Why does OneSeg performance drop? #26

Closed Dwrety closed 2 years ago

Dwrety commented 2 years ago

Very interesting work! I have read your implementation on the CondInst with OneNet matching. I've noticed there is a significant drop in mask AP compared to the original CondInst. What could be the causes?

Is it because a single positive sample per instance is not enough to train the mask branch? (I see you have doubled mask loss weight.) Or is it because of the adamw optimizer? Any further digging on this issue?

There is a second question. In the paper, it is described that all anchor box/points are used in cost calculation. Have you tried first using hand-crafted assignment (e.g. fcos) method and then matching? In other word, do the assignment results from matching still satisfy those hand-crafted methods? Love to hear from you. Thank you.

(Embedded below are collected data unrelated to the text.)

| Compound | Symmetry | System | Method | Remark | Result |
|---|---|---|---|---|---|
| Ag4Al3 | Immm | (100) surface, 6.1 Å film | LDA | doubtful: it includes the strain energy of another functional's geometry | surface energy per unit area 1.25 J/m2 |
| ZrTaCSn | P3̄m1 | - | GGA-PBEsol | - | calculated E_gap 0.00 eV |
| ordered In₀.₂Ga₀.₈P₀.₈Sb₀.₂ | Imm2 | - | GGA-PBEsol | - | K0 71 GPa |
| Rh₅NiAl₆ | Immm | - | HSE06 | - | volume 12.9 Å3/atom |
| PdSnS | Pca2₁ | - | r²SCAN | - | calculated E_LUMO − E_HOMO 0.181 eV |
| Ca₄Zn₄AsP₃H₄ | Cm | - | HSE06 | doubtful: it includes the strain energy of another functional's geometry | ΔH_mix relative to CaZnPH (P63mc) and CaZnAsH (P63mc) 1.619 meV/atom |
| Sc₃Rh₄Cu (101̄0) | R3̄m | 5.1 Å thick film | HSE06 | - | calculated E_gap 0.00 eV |
| ordered W₀.₂₅Mo₀.₇₅Se₁.₇₅Te₀.₂₅ | P3m1 | Bi atom occupying a W lattice site, 1 of 4 replaced | MS0 | doubtful: the moment doesn't fit the electron count, so bands are partly filled on this k-mesh | net spin magnetization integrated over the cell 0.556 μ_B; largest on-site spin moment 0.113 μ_B |
| PtNi₆Zn₂ (100) | C2/m | 11.3 Å thick film | HISS | - | average DOS within approximately ±0.2 eV of the Fermi level 0.223 states/eV per atom; spin polarization around the Fermi energy 4.88 %; largest on-site spin moment 1.000 μ_B |
| Ta₂V₂CN₃ | P3m1 | - | GGA-PBEsol | - | softest optical mode frequency at q = 0 (negative if unstable) 39.44 cm-1 |
| ordered InP₀.₅As₀.₅ | Pmc2₁ | Sn atom occupying an In lattice site (site 2 of 2), 1 of 16 replaced | LMBJ | - | calculated widest band gap in the vicinity of the Fermi level 0.862 eV; calculated E_LUMO − E_HOMO 0.000 eV |
| Ag₄SiO₄ (001) | P4₂/n | 9.3 Å thick film | r2SCAN+SOC | - | electron affinity (EA) 5.60 eV |
| VZn8 | I4/mmm | - | r²SCAN | - | volume 14.1 Å3/atom |
| eulytite (Bi₄Si₃O₁₂) | - | Re atom occupying a Bi lattice site, 1 of 8 replaced | GGA-PBEsol | doubtful: the result may have an error that comes from the set-up or the analysis | largest on-site spin moment 1.146 μ_B |
| Zr3AuC | Cmcm | (110) surface, 9.7 Å film | HSE06 | - | work function Φ 3.10 eV |
| La₂PdNi₃Ga₄ | P4̄m2 | - | SOGGA11 | - | average DOS within approximately ±0.4 eV of the Fermi level 0.777 states/eV per atom |
| Sr2FeTaO6 | - | (010) film, about 11 Å thick, with Se for the outermost O | HSE06 | doubtful: the result may owe much to the strain of another method's geometry | largest on-site spin moment 4.133 μ_B |
| NaMnCl₃ | R3̄ | neutral Na vacancy, 30-atom simulation cell, with respect to the elemental phases | GGA-PBEsol | - | energy of formation 3.05 eV |
| Zr₂CuAs₄ | P4̄m2 | Sn atom occupying an As lattice site (site 1 of 3), 1 of 16 replaced | r²SCAN | - | unit-cell parameter a 3.780 Å; unit-cell parameter c 9.182 Å; doped-site bond distance d_avg, averaged over the 8 nearest neighbours 2.821 Å; ΔV/V (per-atom volumes) 1.164 % |
| CoNi₂Al₂ (0001) | R3̄m | 9.7 Å thick film | HSE06 | doubtful | work function Φ 4.29 eV |
| SrMn2Ge2 | Fmmm | - | r²SCAN | - | average DOS within approximately ±0.4 eV of the Fermi level 0.372 states/eV per atom; spin polarization around the Fermi energy 5.54 %; polycrystalline shear modulus in the Voigt-Reuss-Hill approximation 45.83 GPa; VRH Young's modulus 109.2 GPa; largest on-site spin moment 4.025 μ_B; Poisson's ratio νH in the Hill approximation 0.191 |
| PtAl₃InGa | I2₁2₁2₁ | - | r²SCAN | - | average DOS within approximately ±0.4 eV of the Fermi level 0.262 states/eV per atom; ΔH_mix relative to PtAl₄Ga (P4/mmm) and PtIn₄Ga (P4/mmm) 41.61 meV/atom |
| Sc₂BiO₂ | I4/mmm | - | HSE06 | - | average DOS within approximately ±0.4 eV of the Fermi level 0.102 states/eV per atom |
| Y₃TiGa₁₂ | P4/mmm | neutral interstitial N, 32-atom supercell | HISS | - | average DOS within approximately ±0.4 eV of the Fermi level 0.333 states/eV per atom |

{"formula": "Sr2Ca5Sn3N2", "sg": "Cmmm", "xc": "r2SCAN", "R(450 nm) [%]": 37, "R(550 nm) [%]": 40, "R(633 nm) [%]": 35, "R(650 nm) [%]": 35}
{"formula": "YNi3Al2", "sg": "P6/mmm", "xc": "r2SCAN", "R(450 nm) [%]": 43, "R(550 nm) [%]": 43, "R(633 nm) [%]": 55, "R(650 nm) [%]": 59}
{"formula": "BaSrPd4Ge2", "sg": "P-6m2", "xc": "r2SCAN", "R(450 nm) [%]": 40, "R(550 nm) [%]": 49, "R(633 nm) [%]": 54, "R(650 nm) [%]": 59}
{"formula": "ScMgNi", "sg": "Cmcm", "xc": "r2SCAN", "R(450 nm) [%]": 56, "R(550 nm) [%]": 60, "R(633 nm) [%]": 64, "R(650 nm) [%]": 64}
{"formula": "Mg2ZnGa", "sg": "P4/mmm", "xc": "r2SCAN", "R(450 nm) [%]": 81, "R(550 nm) [%]": 70, "R(633 nm) [%]": 80, "R(650 nm) [%]": 84}
{"formula": "CaLaPtGe2", "sg": "C2/m", "xc": "r2SCAN", "R(450 nm) [%]": 42, "R(550 nm) [%]": 42, "R(633 nm) [%]": 43, "R(650 nm) [%]": 44}
{"formula": "Cu4GaGe", "sg": "Imma", "xc": "r2SCAN", "R(450 nm) [%]": 59, "R(550 nm) [%]": 60, "R(633 nm) [%]": 67, "R(650 nm) [%]": 70}
{"formula": "LaRuGeF", "sg": "P4/nmm", "xc": "r2SCAN", "R(450 nm) [%]": 33, "R(550 nm) [%]": 41, "R(633 nm) [%]": 42, "R(650 nm) [%]": 41}
{"formula": "Mg3CuZn2", "sg": "Cmcm", "xc": "r2SCAN", "R(450 nm) [%]": 83, "R(550 nm) [%]": 80, "R(633 nm) [%]": 81, "R(650 nm) [%]": 82}
{"formula": "Cs2PdAuBr6", "sg": "I4/mmm", "xc": "r2SCAN+rVV10", "R(450 nm) [%]": 12, "R(550 nm) [%]": 25, "R(633 nm) [%]": 41, "R(650 nm) [%]": 45}
{"formula": "Ba2Zn3SnGe4", "sg": "P-4m2", "xc": "r2SCAN", "R(450 nm) [%]": 58, "R(550 nm) [%]": 56, "R(633 nm) [%]": 56, "R(650 nm) [%]": 56}
{"formula": "CaYPd4Sn2", "sg": "P-6m2", "xc": "r2SCAN", "R(450 nm) [%]": 31, "R(550 nm) [%]": 41, "R(633 nm) [%]": 61, "R(650 nm) [%]": 63}
{"formula": "RhIrP", "sg": "F-43m", "xc": "r2SCAN", "R(450 nm) [%]": 52, "R(550 nm) [%]": 47, "R(633 nm) [%]": 45, "R(650 nm) [%]": 45}
{"formula": "MgZn3", "sg": "P63/mmc", "xc": "r2SCAN", "R(450 nm) [%]": 75, "R(550 nm) [%]": 70, "R(633 nm) [%]": 70, "R(650 nm) [%]": 70}
{"formula": "Sr2Ni2Si", "sg": "R-3m", "xc": "r2SCAN+rVV10", "R(450 nm) [%]": 46, "R(550 nm) [%]": 39, "R(633 nm) [%]": 47, "R(650 nm) [%]": 48}
{"formula": "Au2Sb", "sg": "Cmcm", "xc": "r2SCAN", "R(450 nm) [%]": 64, "R(550 nm) [%]": 72, "R(633 nm) [%]": 77, "R(650 nm) [%]": 77}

PeizeSun commented 2 years ago

Hi~

  1. OneSeg is just a naive combination of OneNet and CondInst, we don't dig out details.
  2. I guess the assignment results from matching is a little different from hand-crafted methods. For example in human detection(figure9 in our paper), the assignment results of positive samples are inside heads, but the hand-crafted positive samples are in the body parts.
Dwrety commented 2 years ago

Interesting. Thanks for your answer, I reimplemented your OneNet in MMdet framework and got a better result with 34+ mAP in mask. After bring mask cost into the equation, I was able to get around 35.6 mAP in mask. I think the mask branch learns well enough, the cap in performance is mostly because of classification error, and this could be because of underfitting with only 1 anchor for each GT.